Food Digital: So what can a business start doing tomorrow to begin strategizing and safeguarding itself against supply chain risk issues?
Dr. Jeff Karrenbauer: The first thing is to conduct a very careful audit of your vulnerabilities – and you’ve got to know how to do that. The first thing to do is to commit to saying that this is a serious issue and we’re going to look at it. We’re not going to wait until two years from now – because it’s never going to be ‘the right time,’ you’re never going to be not busy.
To me, the way to do it from a supply chain standpoint is with a very well understood tool. (Yes, we are a vendor, but we’re not the only one.) It’s called a network design model, a strategic supply chain design model. It’s a very well understood mathematical model, and for a manufacturer (if it’s done right) it starts at the source of raw materials acquisition, ends with customers, and includes everything in between – procurement, duties, taxes, ports, everything.
That tool’s primary purpose is redesigning the supply chain. How many warehouses should I have and where should they be? Where should I manufacture? Should I outsource, in light of the entire supply chain and not just labor costs? How do I allocate limited capacity? Which ports should I use?
One of the uses of a tool like that is to start doing war gaming and say: all right, forget that plant. You don’t have it anymore. Forget these ports, forget that distribution center, forget that transportation link – it’s gone. Now, you still have to get that demand satisfied. How are you going to do it?
You impose additional constraints. Sometimes they’re capacity constraints and sometimes they’re more draconian. You just lost that facility. Now what are you going to do? There’s a demand. You’ve got to satisfy it. Tell me how, but you can’t use this guy. Maybe it comes back and says: I can’t without it. That’s good to know! I’ve got a critical facility there, what am I doing about it? Maybe that’s where I need to be redundant. With a tool like that, start sayingwhat-if? It’s war gaming with advanced analytics.

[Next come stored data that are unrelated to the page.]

First-principles data

Crystal  System  Theory  Remark  Result
a-InGaZnO (In:Ga:Zn = 1:1:2)  O atom (bonded to 1 Ga and 3 Zn; 2.73 Å from the defect) at interstitial H (charge -1; as H on metal; nearest metals Zn at 1.5 Å, In at 2.0 Å, In at 3.3 Å, Zn at 3.6 Å and In at 3.7 Å)  DFT-r2SCAN  such values missed their lab check; a learned potential made the glass; usually not the lowest form at this charge; includes a lasting rearrangement of the glass  ¹⁷O NMR quadrupolar coupling parameter C_Q 3.35 MHz; EFG asymmetry parameter η 0.46
a-InGaZnO (In:Ga:Zn = 3:1:2)  O atom (bonded to 3 In and 1 Zn; 2.50 Å from the defect) at interstitial H (charge +1; as a hydroxyl; nearest metals Zn at 2.5 Å, In at 2.5 Å, Zn at 2.7 Å, In at 2.8 Å and Ga at 3.5 Å)  DFT-r2SCAN  such values missed their lab check; a learned potential made the glass; includes a lasting rearrangement of the glass  ¹⁷O NMR quadrupolar coupling parameter C_Q 1.96 MHz; EFG asymmetry parameter η 0.75
a-InGaZnO (In:Ga:Zn = 4:1:1)  O atom (bonded to 3 In; to 3 In and 1 Ga without the defect; 2.72 Å from the defect) at an O vacancy holding one H (charge +1; as H on metal; the missing O was bonded to 1 In and 2 Ga; nearest metals Ga at 1.8 Å, In at 2.3 Å, Ga at 2.7 Å, In at 3.6 Å and In at 3.6 Å)  LAK on r2SCAN geometries  such values missed their lab check; a learned potential made the glass; the sign means little, as η is near 1  ¹⁷O NMR quadrupolar coupling parameter C_Q 2.92 MHz
amorphous In-Zn oxide (In:Zn = 1:3)  O atom (bonded to 2 In and 2 Zn; 2.85 Å from the defect) at an O vacancy (charge 0; the missing O was bonded to 4 Zn; nearest metals Zn at 1.5 Å, Zn at 1.9 Å, Zn at 2.2 Å, Zn at 2.3 Å and Zn at 3.3 Å)  LAK on r2SCAN geometries  such values missed their lab check; a learned potential made the glass; includes a lasting rearrangement of the glass  ¹⁷O NMR quadrupolar coupling parameter C_Q -2.27 MHz
amorphous In-Ga-Zn oxide (In:Ga:Zn = 2:1:1)  O atom (bonded to 3 In at 2.07 to 2.12 Å), defect-free, quenched sample 3  r2SCAN with semicore states  such values missed their lab check; a learned potential made the glass  ¹⁷O NMR quadrupolar coupling parameter C_Q 2.83 MHz
amorphous In-Zn-O with In:Zn = 1:5  O atom (bonded to 1 In and 3 Zn; 3.27 Å from the defect) at an O vacancy (charge +2; the missing O was bonded to 4 Zn; nearest metals Zn at 2.1 Å, Zn at 2.5 Å, Zn at 2.6 Å, Zn at 2.7 Å and Zn at 3.7 Å)  LAK on r2SCAN geometries  such values missed their lab check; a learned potential made the glass; includes a lasting rearrangement of the glass  ¹⁷O NMR quadrupolar coupling parameter C_Q 3.22 MHz
a-InGaZnO (In:Ga:Zn = 2:2:1)  O atom (bonded to 1 In, 1 Ga and 1 Zn; 3.97 Å from the defect) at interstitial H (charge +1; as a hydroxyl; nearest metals Ga at 2.3 Å, Ga at 2.5 Å, Ga at 2.6 Å, In at 2.7 Å and In at 3.5 Å)  DFT-r2SCAN  such values missed their lab check; a learned potential made the glass; includes a lasting rearrangement of the glass  ¹⁷O NMR quadrupolar coupling parameter C_Q 5.19 MHz; EFG asymmetry parameter η 0.08
amorphous Ga-Zn-O with Ga:Zn = 5:1  O atom (bonded to 2 Ga and 1 Zn; 2.85 Å from the defect) at interstitial H (charge -1; as a hydroxyl; nearest metals Ga at 2.6 Å, Zn at 2.7 Å, Ga at 3.1 Å, Ga at 3.2 Å and Ga at 3.3 Å)  HSE06 on r2SCAN geometries  such values missed their lab check; a learned potential made the glass; metals trap two of the electrons, and in HSE06 such forms are almost never as stable as charge +1; includes a lasting rearrangement of the glass  ¹⁷O NMR quadrupolar coupling parameter C_Q 6.78 MHz
a-InGaZnO (In:Ga:Zn = 10:1:1)  O atom (bonded to 3 In; 3.90 Å from the defect) at interstitial H (charge -1; as a hydroxyl; nearest metals In at 2.5 Å, In at 2.8 Å, In at 2.8 Å, Ga at 2.8 Å and Zn at 2.9 Å)  HSE06 on r2SCAN geometries  such values missed their lab check; a learned potential made the glass; it may ionize in a larger cell; metals trap two of the electrons, and in HSE06 such forms are almost never as stable as charge +1; includes a lasting rearrangement of the glass  ¹⁷O NMR quadrupolar coupling parameter C_Q 4.98 MHz
low-density a-InGaZnO$_4$ (ρ = 5.24 g/cm³)  O atom (bonded to 3 In at 2.00 to 2.15 Å), defect-free, melt-quenched sample 1  LAK on r2SCAN geometries  such values missed their lab check; a learned potential made the glass  ¹⁷O NMR quadrupolar coupling parameter C_Q -4.34 MHz
amorphous In-Ga-Zn oxide (In:Ga:Zn = 1:3:2)  O atom (bonded to 1 In, 1 Ga and 3 Zn at 2.01 to 2.31 Å), defect-free, quenched sample 3  DFT-r2SCAN  such values missed their lab check; a learned potential made the glass  ¹⁷O NMR quadrupolar coupling parameter C_Q 1.69 MHz; EFG asymmetry parameter η 0.55
amorphous In-Zn-O with In:Zn = 1:1  O atom (bonded to 2 In and 2 Zn; 3.82 Å from the defect) at interstitial H (charge -1; as H on metal; nearest metals Zn at 1.7 Å, Zn at 1.8 Å, In at 2.8 Å, Zn at 2.9 Å and Zn at 3.1 Å)  HSE06 on r2SCAN geometries  such values missed their lab check; a learned potential made the glass; usually not the lowest form at this charge  ¹⁷O NMR quadrupolar coupling parameter C_Q 2.34 MHz
amorphous In-Zn-O with In:Zn = 2:1  O atom (bonded to 3 In; 3.34 Å from the defect) at an O vacancy holding one H (charge -1; as H on metal; the missing O was bonded to 3 In; nearest metals In at 1.5 Å, In at 2.1 Å, In at 2.4 Å, Zn at 2.4 Å and In at 3.6 Å)  LAK on r2SCAN geometries  such values missed their lab check; a learned potential made the glass; it may ionize in a larger cell; metals trap two of the electrons, and in HSE06 such forms are almost never as stable as charge +1; includes a lasting rearrangement of the glass  ¹⁷O NMR quadrupolar coupling parameter C_Q 3.55 MHz
amorphous In-Ga-O with In:Ga = 3:1  O atom (bonded to 4 In; 3.05 Å from the defect) (the higher in coupling of 2 such) at an O vacancy holding two H (charge +2; as one H on metal and a hydroxyl; the missing O was bonded to 3 In; nearest metals In at 1.8 Å, In at 2.2 Å, In at 2.3 Å, In at 3.7 Å and In at 3.7 Å)  LAK on r2SCAN geometries  such values missed their lab check; a learned potential made the glass  ¹⁷O NMR quadrupolar coupling parameter C_Q 2.44 MHz
a-InGaZnO (In:Ga:Zn = 1:3:6)  O atom (bonded to 1 Ga and 3 Zn at 1.86 to 2.03 Å), defect-free, melt-quenched sample 2  HSE06 on r2SCAN geometries  such values missed their lab check; a learned potential made the glass  ¹⁷O NMR quadrupolar coupling parameter C_Q -1.76 MHz
amorphous In-Ga-O with In:Ga = 2:1  O atom (bonded to 4 In; 2.58 Å from the defect) at interstitial H (charge -1; as a hydroxyl; nearest metals In at 2.4 Å, In at 2.5 Å, In at 2.6 Å, Ga at 2.8 Å and In at 3.1 Å)  HSE06 on r2SCAN geometries  such values missed their lab check; a learned potential made the glass; the structure isn't a minimum in HSE06; it may ionize in a larger cell; metals trap two of the electrons, and in HSE06 such forms are almost never as stable as charge +1  ¹⁷O NMR quadrupolar coupling parameter C_Q -2.50 MHz
a-InGaZnO (In:Ga:Zn = 3:1:1)  O atom (bonded to 2 In and 1 Ga; 3.06 Å from the defect) at an O vacancy (charge +2; the missing O was bonded to 3 In; nearest metals In at 2.2 Å, In at 2.2 Å, In at 2.7 Å, In at 3.4 Å and In at 3.6 Å)  HSE06 on r2SCAN geometries  such values missed their lab check; a learned potential made the glass; includes a lasting rearrangement of the glass  ¹⁷O NMR quadrupolar coupling parameter C_Q 5.39 MHz
a-InGaZnO (In:Ga:Zn = 1:4:1)  O atom (bonded to 1 In and 2 Ga; 2.41 Å from the defect) at interstitial H (charge +1; as a hydroxyl; nearest metals Ga at 2.5 Å, In at 2.7 Å, Ga at 2.8 Å, In at 3.1 Å and Ga at 3.2 Å)  DFT-r2SCAN  such values missed their lab check; a learned potential made the glass  ¹⁷O NMR quadrupolar coupling parameter C_Q 3.86 MHz; EFG asymmetry parameter η 0.45
a-InGaZnO (In:Ga:Zn = 2:3:1)  O atom (bonded to 2 In and 1 Ga; 3.24 Å from the defect) at an O vacancy holding one H (charge +1; as H on metal; the missing O was bonded to 2 In and 1 Ga; nearest metals Ga at 1.7 Å, In at 2.1 Å, In at 3.3 Å, In at 3.5 Å and Ga at 3.6 Å)  LAK on r2SCAN geometries  such values missed their lab check; a learned potential made the glass  ¹⁷O NMR quadrupolar coupling parameter C_Q 3.94 MHz
amorphous In-Ga-O with In:Ga = 1:1  O atom (neighbours Ga at 1.79 Å (which has 4 O), Ga at 1.89 Å (3 O), Ga at 2.00 Å (5 O); 2.77 Å from the defect) at an O vacancy holding one H (charge +1; as H on metal; the missing O was bonded to 2 In and 2 Ga; nearest metals In at 2.2 Å, Ga at 2.4 Å, Ga at 2.4 Å, In at 2.8 Å and Ga at 3.4 Å)  HSE06 on r2SCAN geometries  such values missed their lab check; a learned potential made the glass  ¹⁷O NMR quadrupolar coupling parameter C_Q 6.21 MHz; EFG asymmetry parameter η 0.64
a-InGaZnO (In:Ga:Zn = 2:1:2)  O atom (bonded to 1 In and 2 Zn; to 1 In, 1 Ga and 2 Zn without the defect; 2.02 Å from the defect) at an O vacancy (charge +2; the missing O was bonded to 3 In and 1 Zn; nearest metals In at 2.1 Å, Zn at 2.1 Å, In at 2.3 Å, In at 2.7 Å and In at 3.3 Å)  DFT-r2SCAN  such values missed their lab check; a learned potential made the glass  ¹⁷O NMR quadrupolar coupling parameter C_Q 5.75 MHz; EFG asymmetry parameter η 0.74
a-InGaZnO (In:Ga:Zn = 5:1:3)  O atom (bonded to 2 In and 1 Ga; 2.92 Å from the defect) at an O vacancy holding two H (charge 0; as two H on metals; the missing O was bonded to 3 In and 1 Zn; nearest metals In at 1.9 Å, In at 2.5 Å, In at 2.5 Å, Zn at 2.6 Å and In at 3.6 Å)  LAK on r2SCAN geometries  such values missed their lab check; a learned potential made the glass  ¹⁷O NMR quadrupolar coupling parameter C_Q 4.23 MHz
glassy In$_2$O$_3$  O atom (bonded to 3 In at 2.11 to 2.18 Å), defect-free, melt-quenched sample 1  DFT-r2SCAN  such values missed their lab check; a learned potential made the glass  ¹⁷O NMR quadrupolar coupling parameter C_Q 4.50 MHz; EFG asymmetry parameter η 0.61
glassy Ga$_2$O$_3$  O atom (bonded to 3 Ga; 3.24 Å from the defect) at interstitial H (charge -1; as H on metal; nearest metals Ga at 1.6 Å, Ga at 2.3 Å, Ga at 2.6 Å, Ga at 2.7 Å and Ga at 3.1 Å)  LAK on r2SCAN geometries  such values missed their lab check; a learned potential made the glass; usually not the lowest form at this charge; includes a lasting rearrangement of the glass  ¹⁷O NMR quadrupolar coupling parameter C_Q 6.10 MHz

By the way, advanced analytics do not include spreadsheets. Spreadsheets do arithmetic. I could put a formula in that cell. Yeah, that’s called arithmetic. I can sort a column! Okay, so can I on my living room floor with enough time. They’re nice tools, but we’ve gotten to the point where people call that advanced analytics and it’s not. Period. It’s not ever going to be. But that’s the only tool that so many of our graduates come out knowing. There’s the old adage – when all you have is a hammer, everything looks like a nail or you make it look like a nail. So you get some analytical abuse. But this is not spreadsheet stuff: this is much more powerful than that.
Whether you use Insight or not, whether you use tools like that or not, this demands: A) the commitment, and B) the adoption of advanced analytics that are up to the task of looking at the design, or the alternate design in the face of pressure, of your supply chain.
And you’ve got to look at the whole thing. By that I mean the whole supply chain. If you’re really going to do risk analysis, you can’t partition it off and just worry about the ports or certifying the financial stability of your suppliers. That’s not good enough. I’ve seen people say that’s my contingency planning, I went out and made sure my suppliers are still viable. That’s important! I don’t mean to denigrate that, but it’s not enough. You’ve got to look up and down.